After hearing this, fourth-grader Gordon Lukula raised his hand.
“Sometimes when I’m at home I make predictions of the weather,” he announced. Gordon said he had predicted the previous weekend’s wind, rain and thunderstorms.
Teske explained that although water is very visible during thunderstorms, water, or moisture, is a key factor in other weather conditions as well.
“Right now in this room there’s water; we just can’t see it. It’s in the form of what we call water vapor. It’s invisible,” Teske said.
Pressure, temperature and winds are also important elements to consider when predicting the weather, he added. Each of the four factors are related to each other, so if one changes, they will probably all change. To illustrate this point, Teske brought out an apple-juice jar, a bottle of rubbing alcohol, a cotton swab, a matchbook and a hard-boiled egg without its shell.
Gesturing to the empty apple-juice jar, Teske said he was going to change the atmosphere inside of the jar and make the egg drop down through the opening in the jar’s top. “For this I’m going to need a volunteer,” he added.
Instantly every hand in the classroom raised. Teske applied some rubbing alcohol to the cotton swab and then chose a student to hold the swab with a pair of tongs while he struck a match and lit the swab on fire. The student dropped the swab into the jar, and Teske placed the egg on the container’s mouth.
The students watched expectantly, waiting for the egg to be sucked down into the jar, but the cotton swab burned out before this could happen. On the third attempt, the swab continued to burn, and the egg slowly slid downward before disappearing into the jar with a loud pop.
Using a diagram he’d drawn on the chalkboard, Teske explained that the burning cotton swab created an area of low pressure inside the bottle, and that air typically likes to go from high-pressure areas to low-pressure areas.
“The air wants to go into the bottle, but the only way it can do that is by pushing the egg out of the way,” he said.

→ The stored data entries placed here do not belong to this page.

First-principles data

According to DFT (r2SCAN), SrPtCuZn (space group R3m) (+1.6% uniaxial strain along [1-100]) has a volume per atom of 22 Å3/atom.
According to SevenNet-0 (machine-learned potential), titanite-type CaGe2O5 (space group C2/c) has a volume per atom of 12 Å3/atom. Experimentally, CaGe2O5 (P1) has a volume of 11.28 Å³/atom (diffraction).
At the r2SCAN-L level, ZrNb2Si2C5 (space group R3m) shows a volume per atom of 13 Å3/atom.
According to DFT (PBEsol), SrCr2C2 (space group I4/mmm) (ε_biax = -1% in the (001) plane) has a volume per atom of 14 Å3/atom.
At the TPSS level, Nb2AuC (space group P63/mmc) shows a volume per atom of 15 Å3/atom.
According to MACE-MPA-0 (machine-learned potential), YBC (space group P-6m2) has a volume per atom of 10 Å3/atom.
According to PET-MAD-S 1.6 (machine-learned potential), Ba3Ga2O6 (space group I4/mmm) has a volume per atom of 15 Å3/atom.
At the AM05 level, B8 AlAs shows a volume per atom of 18 Å3/atom. Experiment gives AlAs (F-43m) a volume of 22.67 Å³/atom (diffraction).
According to optB88-vdW, Ta2Sn (space group I4/mmm) has a volume per atom of 19 Å3/atom.
At the DFT (PBEsol) level, InGa2P3 (space group C2221) shows a volume per atom of 22 Å3/atom.
According to MACE-MPA-0+D3(BJ) (machine-learned potential), Li2SnGeBr6 (space group R3) has a volume per atom of 27 Å3/atom.
At the vdW-DF-cx level, Ca2MgNi2 (space group Immm) shows a volume per atom of 20 Å3/atom.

To remove the egg from the bottle, he blew into the opening, increasing the pressure inside the jar. The air wanted to travel to an area with lower pressure, so it once again pushed the egg out of the way, he explained.
Teske then drew more diagrams, explaining how the principle he’d just demonstrated could be applied to the weather. For example, when the sun peeks out from behind the clouds, that warms the air and changes the pressure, he said. Meteorologists often use tools, such as computers and radar, to help them record the current pressure, temperature, winds and moisture and to make forecasts based on those numbers.
After talking a bit more about forecasting the weather and life as a meteorologist, Teske showed a video about tornadoes, then allowed the students to ask questions. He answered queries on how long it takes to predict the weather and how long he needed to study to become a meteorologist.
Between questions, Teske asked Gordon to go to the window, look out and make his weather predictions for the weekend of April 24-25. Gordon rested his chin in his hand as he stood at the window and studied the sky for several minutes before coming back with his forecast – “40 percent fog, 20 percent high winds, 95 percent rain and 80 percent thunder.”
“I thought it was pretty cool to see how tornadoes are made and that sort of stuff,” said fifth-grader Brian Row. His favorite part was the egg experiment because “it was weird.” Brian said he sometimes likes to guess what the weather will be like, but admitted that his forecasts aren’t usually right.
Classmate Emma Christiantelli said her favorite part was the diagrams Teske drew on the chalkboard showing how the air moved.
“I thought it was very interesting. I think it’s pretty cool,” Emma said.